Ember burned. Her personality was white hot and she was one of those girls that don’t usually exist outside of 80s high school movies. The first time i ever heard her voice was in the lobby of the old Capri movie theater when she uttered the words, “You can’t rape the willing.” It’s the kind of fiery statement that leaves an impression on a young and, um, impressionable mind. She spoke those words when we were in seventh grade. A large group of us, recently returned from a class trip to Washington, D.C., walked out after our movie and saw her standing there. I had on a ridiculous hat I had bought in D.C. that looked cool on anyone who wore it (it did not look cool on me). Ember wore a denim miniskirt, heels, fishnet stockings, and a black top finished off with a denim jacket replete with multiple buttons. My seventh grade self thought, wow! (My adult self is positively horrified at a seventh grader dressed so and my father self has added it to the list of Things My Daughter is Not Allowed to Wear. She had all of our attention. All the boys were leering and the girls were annoyed. One of them remarked, “Does she want to get raped?” That’s when Ember looked right at me and said . . . well, we covered that already.
Later we wound up in high school together, where, thankfully, she toned down her wardrobe quite a bit. We even grew somewhat close and went out a few times. We were both sort of outsiders for different reasons. We were also both very different than anyone around suspected. She was nothing like I imagined after our first encounter. When we were away from others, Ember was quiet, introspective, and possessing of a sweet demeanor that was more a comfortable warming glow than a three alarm fire. She was a joy to be around and I was often more honest around her. When people were around though, the act started. We both knew the parts we played and we played them well. Too well. It was always strange to see her act so cold when I knew how warm she really was.
This brings us back to that day in French class.A couple of guys sitting next to me passed a note back and forth between themselves and occasionally got it over to Ember. She added something and then sent it back. They laughed as they read whatever they wrote. She alternatively smiled and sneered. I watched as the note went from one boy and to the next before crashing on Ember’s desk. She hunched her shoulders a bit, but set her jaw, wrote something, and sent it back yet again. I found myself thinking oddly of playing Four Square.

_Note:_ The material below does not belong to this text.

Simulation summary

monoclinic Zr3In2S6 (C2/m, #12), under biaxial strain of -1.5% in the (010) plane / r2SCAN meta-GGA / DOS near EF (about ±0.4 eV) 0.375 states/eV per atom / energy relative to the unstrained structure 3.398 meV atom⁻¹ / mean in-plane stress σ∥ (positive = tensile) -1.483 GPa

Of course, the only place I ever played Four Square growing up was at church camp, which definitely did not mean that the game never turned vicious. Many times there would be two good players who dominate the three and four squares. If they decided to eliminate a player, they’s just keep bouncing the ball back and forth. When this started, you just hoped you weren’t the one in the crosshairs because soon the bouncing became a set up for one of them and ended in a violent spike to send you to the back of the line (which we always got right back in). Your only hope was a special rule we had due to a poorly placed roof support. There was a pole helping to supposedly hold up the roof that touched the outside boundary of the Four Square court right between the one and two squares. Whenever the ball hit the pole, even a completely un-returnable spike, any player had the right to call, “Pole!” and the entire play would be started again. It wasn’t exactly a do-over, but you did get to try again, hopefully with a better outcome.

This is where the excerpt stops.